I exit the game I was playing, and am presented with the following:
Show this every time is the default option??!!! Who the fuck in their right fucking mind would ever want to see that useless fucking fuck box ever fucking again?
This is what using this damned OS is doing to me” I’m starting to channel one of my old drill sergeants. I search around for some random private to drop and give me fifty, when a calm overcomes me.
They have got to be doing this shit on purpose. There is no way anything could be this fucked up on accident.
I search around for some proof. And it doesn’t take me long.
First some background. On the Mac and Windows, menus have been standard since the mid-’80s: File, Edit, (other options), Window, Help. All applications (save a few designed by genuine dip-shits) on both Windows and the Mac have stuck to this well-worn design.

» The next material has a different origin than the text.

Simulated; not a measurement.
{"material": "amorphous Ga₂O₃ on GaAs", "family": "amorphous insulators on silicon, germanium and other cubic channels", "design": {"channel": "GaAs", "host": "Ga", "guest": null, "share": 0.5, "nitrogen": 0}, "what": "one periodic stack of amorphous Ga₂O₃ and GaAs(001), with two interfaces", "formula": "Ga110As40O105", "method": "A stack is periodic, with two abrupt interfaces on GaAs(001), and has no native oxide, interlayer, hydrogen or fixed charge. Both of the channel's faces end in Ga. The insulator has just enough extra anions to take the electrons of the faces' cut bonds. The insulator was melted and quenched between the faces by the learned potential PET-MAD, with every mass set to 25 u, under restraints that keep the channel whole, its back bonds free of anions, the anions apart and the film unpolarised. Then r²SCAN relaxed it for up to about eight steps at one k-point, with the channel's inner planes held, and lined up the two sides by the potentials at their atoms. The insulator's edges are medians over 6 cells of the glass alone, which PET-MAD quenched and r²SCAN relaxed. They are from PBE0 with 1/ε∞ of exact exchange, in one snapshot of PET-MAD's zero-point and 300 K vibrations. The channel's edges are HSE06's at r²SCAN's lattice, with the valence edge raised as spin–orbit coupling raises r²SCAN's. The code is our DFT code, but for the channel's lattice and spin–orbit shift and the glass's ε∞, which are VASP's.", "check_against_measurements": {"summary": "This method failed its check, against internal photoemission from one group on 12 channels and photoemission from seven groups on silicon. Between channels, a change in the insulator's conduction edge over the channel's valence edge was 0.68 eV off (root mean square), where 0.5 was allowed and predicting no change gives 0.70. A change of insulator was 0.69 eV off for electrons, against 0.64, and 0.87 for holes, against 0.92. Without silica, both were about twice as far off as predicting no change. Against internal photoemission, the conduction edges of insulators other than silica lay 0.5 eV too low on silicon, on average, and 0.5 eV too high on germanium. Barriers for holes were 0.7 eV too high on average, and Al₂O₃'s and HfO₂'s on silicon 0.9 to 2.3 eV too high. Nine of the alloy channels weren't compared, SiGe among them. The channel's gap, which the barrier for electrons subtracts, is unchecked, as are the density, the permittivity and the bonds.", "properties": {}}, "caveats": ["The potential feels no long-range field, and it sets where the ions near the interface end up, and so the interface's dipole. Melting eight pairs again in r²SCAN moved their mean barriers by up to 0.7 eV, and the standard errors leave that out.", "A stack has a gap if r²SCAN gives it over 0.3 eV at its one k-point. The others are averaged in, and the mean is unsound if they are the majority.", "By our own rule, a cell is partly crystallised if its cations' strongest Bragg peak is over half a perfect crystal's. Glassy ones have 0.15 to 0.4 of it, and some lie between.", "The hybrid's gaps of these glasses can miss those of real films by about 2 eV either way. Silica's is 9.9 eV against a measured 8.9 (Afanas'ev and Stesmans, 2000)."], "this_stack": {"electron_barrier_ev": -0.003, "hole_barrier_ev": 3.458, "r2scan_gap_at_one_k_point_ev": 1.282}, "mean_of_all_stacks": {"electron_barrier_ev": 0.021, "hole_barrier_ev": 3.433, "percent_with_a_gap": 100.0}, "partly_crystallised": false, "strongest_bragg_peak_of_the_cations": 0.229, "mean_atom_of_the_channel_faces": {"bonds_to_insulator_anions": 2.0, "bonds_to_insulator_cations": 0.188, "bonds_along_the_face": 0.0, "share_with_under_four_bonds": 0.0}, "largest_force_left_ev_angstrom": 0.034, "quench_ps": 15.0, "structure_from_learned_potential": {"lattice_angstrom": [[11.336, 0.0, 0.0], [0.0, 11.336, 0.0], [0.0, 0.0, 32.134]], "sites_fractional": [["Ga", 0.988, 0.97, 0.4545], ["Ga", 0.2854, 0.2807, 0.4428], ["Ga", 0.9767, 0.489, 0.4429], ["Ga", 0.298, 0.7627, 0.4488], ["Ga", 0.4942, 0.9915, 0.4381], ["Ga", 0.7635, 0.2744, 0.4424], ["Ga", 0.4922, 0.4824, 0.4288], ["Ga", 0.7815, 0.763, 0.4371], ["As", 0.1259, 0.3777, 0.4019], ["As", 0.3771, 0.1299, 0.3976], ["As", 0.1365, 0.8743, 0.4061], ["As", 0.3842, 0.6359, 0.3943], ["As", 0.6299, 0.3649, 0.3907], ["As", 0.8823, 0.1223, 0.4054], ["As", 0.6331, 0.8752, 0.3967], ["As", 0.8883, 0.629, 0.3931], ["Ga", 0.0028, 0.2486, 0.3562], ["Ga", 0.2466, 0.0015, 0.3557], ["Ga", 0.0132, 0.7593, 0.3537], ["Ga", 0.2487, 0.5051, 0.3548], ["Ga", 0.4989, 0.2459, 0.3502], ["Ga", 0.7565, 0.0071, 0.355], ["Ga", 0.5081, 0.7546, 0.351], ["Ga", 0.7532, 0.5035, 0.3516], ["As", 0.125, 0.125, 0.3087], ["As", 0.375, 0.375, 0.3087], ["As", 0.125, 0.625, 0.3087], ["As", 0.375, 0.875, 0.3087], ["As", 0.625, 0.125, 0.3087], ["As", 0.875, 0.375, 0.3087], ["As", 0.625, 0.625, 0.3087], ["As", 0.875, 0.875, 0.3087], ["Ga", 0.0, 0.0, 0.2646], ["Ga", 0.25, 0.25, 0.2646], ["Ga", 0.0, 0.5, 0.2646], ["Ga", 0.25, 0.75, 0.2646], ["Ga", 0.5, 0.0, 0.2646], ["Ga", 0.75, 0.25, 0.2646], ["Ga", 0.5, 0.5, 0.2646], ["Ga", 0.75, 0.75, 0.2646], ["As", 0.125, 0.375, 0.2205], ["As", 0.375, 0.125, 0.2205], ["As", 0.125, 0.875, 0.2205], ["As", 0.375, 0.625, 0.2205], ["As", 0.625, 0.375, 0.2205], ["As", 0.875, 0.125, 0.2205], ["As", 0.625, 0.875, 0.2205], ["As", 0.875, 0.625, 0.2205], ["Ga", 0.0, 0.25, 0.1764], ["Ga", 0.25, 0.0, 0.1764], ["Ga", 0.0, 0.75, 0.1764], ["Ga", 0.25, 0.5, 0.1764], ["Ga", 0.5, 0.25, 0.1764], ["Ga", 0.75, 0.0, 0.1764], ["Ga", 0.5, 0.75, 0.1764], ["Ga", 0.75, 0.5, 0.1764], ["As", 0.125, 0.125, 0.1323], ["As", 0.375, 0.375, 0.1323], ["As", 0.125, 0.625, 0.1323], ["As", 0.375, 0.875, 0.1323], ["As", 0.625, 0.125, 0.1323], ["As", 0.875, 0.375, 0.1323], ["As", 0.625, 0.625, 0.1323], ["As", 0.875, 0.875, 0.1323], ["Ga", 0.0052, 0.9915, 0.0888], ["Ga", 0.2537, 0.2508, 0.0868], ["Ga", 0.9977, 0.499, 0.0849], ["Ga", 0.2518, 0.7478, 0.0868], ["Ga", 0.5063, 0.9931, 0.0873], ["Ga", 0.7497, 0.2537, 0.0882], ["Ga", 0.4971, 0.4971, 0.0871], ["Ga", 0.7528, 0.7537, 0.0853], ["As", 0.1249, 0.3686, 0.0408], ["As", 0.3921, 0.1281, 0.0449], ["As", 0.1248, 0.8652, 0.0408], ["As", 0.3698, 0.6172, 0.0407], ["As", 0.6205, 0.3734, 0.0433], ["As", 0.8881, 0.1282, 0.0493], ["As", 0.6288, 0.8752, 0.0376], ["As", 0.875, 0.6302, 0.0395], ["Ga", 0.0267, 0.2153, 0.9977], ["Ga", 0.2482, 0.0146, 0.0082], ["Ga", 0.0247, 0.7182, 0.9909], ["Ga", 0.2355, 0.4986, 0.9937], ["Ga", 0.5355, 0.2245, 0.994], ["Ga", 0.7614, 0.0275, 0.0018], ["Ga", 0.5198, 0.7113, 0.9977], ["Ga", 0.7307, 0.5138, 0.9993], ["Ga", 0.7376, 0.6572, 0.6404], ["Ga", 0.1372, 0.4143, 0.6787], ["O", 0.0826, 0.2385, 0.8143], ["Ga", 0.2261, 0.1617, 0.841], ["O", 0.539, 0.5208, 0.5598], ["O", 0.9456, 0.0139, 0.7953], ["Ga", 0.0839, 0.9503, 0.5573], ["Ga", 0.6941, 0.0766, 0.7679], ["O", 0.4843, 0.7572, 0.9424], ["Ga", 0.272, 0.8022, 0.5829], ["O", 0.7532, 0.7442, 0.9478], ["O", 0.089, 0.8263, 0.7589], ["O", 0.7147, 0.9675, 0.6237], ["O", 0.8821, 0.6629, 0.5581], ["O", 0.5698, 0.1708, 0.6737], ["O", 0.9403, 0.3422, 0.5774], ["O", 0.5169, 0.6471, 0.7996], ["O", 0.2434, 0.6404, 0.4789], ["Ga", 0.4856, 0.1401, 0.8996], ["Ga", 0.7269, 0.5187, 0.4893], ["Ga", 0.4865, 0.7904, 0.7699], ["Ga", 0.9418, 0.0679, 0.9139], ["Ga", 0.6398, 0.4186, 0.8708], ["Ga", 0.8558, 0.8462, 0.9301], ["Ga", 0.0364, 0.466, 0.7562], ["Ga", 0.629, 0.6888, 0.9193], ["Ga", 0.4589, 0.4278, 0.5161], ["O", 0.737, 0.5742, 0.7826], ["Ga", 0.9622, 0.7556, 0.5955], ["Ga", 0.5938, 0.4964, 0.6771], ["O", 0.6329, 0.7325, 0.6076], ["O", 0.9616, 0.919, 0.6743], ["O", 0.4738, 0.5924, 0.6466], ["O", 0.8476, 0.9487, 0.8852], ["Ga", 0.9443, 0.5011, 0.5508], ["O", 0.3157, 0.4171, 0.5484], ["O", 0.0869, 0.9877, 0.9051], ["O", 0.7598, 0.0418, 0.717], ["Ga", 0.8499, 0.9193, 0.8298], ["Ga", 0.3866, 0.0408, 0.5973], ["O", 0.4707, 0.2616, 0.5242], ["O", 0.3818, 0.4007, 0.4604], ["Ga", 0.9157, 0.0569, 0.6948], ["O", 0.5623, 0.1747, 0.7636], ["O", 0.7053, 0.2579, 0.4957], ["O", 0.5779, 0.1633, 0.8502], ["Ga", 0.4882, 0.6531, 0.5912], ["Ga", 0.9838, 0.6681, 0.6917], ["O", 0.1578, 0.2309, 0.5618], ["Ga", 0.6792, 0.665, 0.8283], ["Ga", 0.0442, 0.2325, 0.603], ["O", 0.8226, 0.4307, 0.453], ["Ga", 0.3668, 0.9049, 0.6779], ["O", 0.2211, 0.0101, 0.8133], ["Ga", 0.2953, 0.3171, 0.7591], ["O", 0.3224, 0.6453, 0.5777], ["Ga", 0.9609, 0.1908, 0.7798], ["O", 0.6871, 0.1612, 0.9772], ["O", 0.6789, 0.6323, 0.6932], ["O", 0.7067, 0.497, 0.6312], ["O", 0.9004, 0.1797, 0.8696], ["O", 0.1566, 0.6488, 0.8813], ["O", 0.4697, 0.9661, 0.6399], ["O", 0.798, 0.1859, 0.7896], ["O", 0.2809, 0.4884, 0.8098], ["O", 0.7036, 0.2941, 0.9], ["O", 0.9381, 0.2089, 0.9483], ["Ga", 0.7853, 0.2763, 0.9496], ["O", 0.1643, 0.3838, 0.7354], ["O", 0.3682, 0.847, 0.7317], ["Ga", 0.1308, 0.5175, 0.9167], ["Ga", 0.1964, 0.6126, 0.8277], ["O", 0.2744, 0.7441, 0.8022], ["Ga", 0.4374, 0.5058, 0.8018], ["O", 0.3327, 0.2338, 0.8071], ["O", 0.0241, 0.4424, 0.8835], ["O", 0.2447, 0.2087, 0.4916], ["O", 0.8493, 0.1352, 0.6481], ["O", 0.145, 0.8023, 0.535], ["Ga", 0.586, 0.9301, 0.8509], ["O", 0.8752, 0.8596, 0.4729], ["O", 0.4686, 0.2337, 0.9436], ["O", 0.3352, 0.0957, 0.8816], ["O", 0.4497, 0.38, 0.7607], ["O", 0.312, 0.9775, 0.9564], ["Ga", 0.092, 0.1877, 0.51], ["O", 0.3085, 0.6121, 0.7241], ["O", 0.2314, 0.5003, 0.6436], ["Ga", 0.1113, 0.879, 0.6642], ["O", 0.6692, 0.3927, 0.7227], ["Ga", 0.6972, 0.082, 0.6644], ["O", 0.3095, 0.2067, 0.7169], ["Ga", 0.0856, 0.9394, 0.7993], ["O", 0.9044, 0.8894, 0.5656], ["O", 0.7458, 0.679, 0.4857], ["O", 0.6326, 0.7818, 0.8664], ["O", 0.8964, 0.6902, 0.6432], ["O", 0.0093, 0.0753, 0.5904], ["O", 0.8929, 0.7054, 0.7362], ["O", 0.102, 0.8276, 0.6091], ["Ga", 0.5422, 0.2834, 0.7195], ["Ga", 0.0256, 0.2917, 0.869], ["O", 0.3703, 0.2017, 0.604], ["O", 0.4526, 0.8163, 0.5662], ["O", 0.2563, 0.9691, 0.5751], ["O", 0.569, 0.5033, 0.4798], ["O", 0.5295, 0.9784, 0.9023], ["O", 0.0947, 0.5616, 0.5672], ["Ga", 0.7599, 0.4125, 0.7708], ["O", 0.9176, 0.3641, 0.7658], ["Ga", 0.6629, 0.4343, 0.5817], ["Ga", 0.3166, 0.2524, 0.5475], ["Ga", 0.1127, 0.8154, 0.8927], ["O", 0.869, 0.9823, 0.9618], ["O", 0.6654, 0.5728, 0.8783], ["Ga", 0.2116, 0.0867, 0.9238], ["O", 0.6342, 0.8183, 0.7518], ["O", 0.1526, 0.2123, 0.8906], ["O", 0.7271, 0.368, 0.8248], ["O", 0.0019, 0.5496, 0.4957], ["Ga", 0.1753, 0.1493, 0.6964], ["O", 0.1532, 0.1241, 0.9787], ["O", 0.6173, 0.283, 0.59],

It started with MS Office.
Some freaking genius decided to do away with menus altogether, and replace them with these tabby-ribbony-tool bar things figuring that replacing clear and easy-to-understand text menus with hieroglyphics would increase usability.
That’s so dog-damned stupid I’m not even going to debate that shit. Just tell me this Einstein, where’s the freaking file menu?
It ain’t there. Someone in Redmond is clearly and purposely trying to sabotage Microsoft from within because there is no way someone with less than malicious intent decided to replace the file menu with this:
If you have to use Windows for work — I’m sorry. I’ve only used it for the past few hours and already I’m ready for another go with the bleach. Of course if you do use it regularly, you’re probably somewhat immune to Window’s goofiness, just as torture victims are eventually able to tune out the pain.
What I don’t understand is how this Windows 7 is anything more than Vista SP2. It doesn’t seem any different to me. Perhaps it’s Microsoft’s version of Snow Leopard, except you can’t use your video card as an extra processor. It certainly isn’t the challenger to OS X they argue it will be.
That’s not to say that Windows 7 is all bad. It is faster. And it seemed stable as a rock for the time I used it. There is at least one new feature I thought was kinda cool. When you hover over an icon in their task bar (think doc menu), a popup shows you all the open documents for that application.
That’s a pretty cool feature and one we should steal. After all, they’ve stolen enough ideas from us over the years.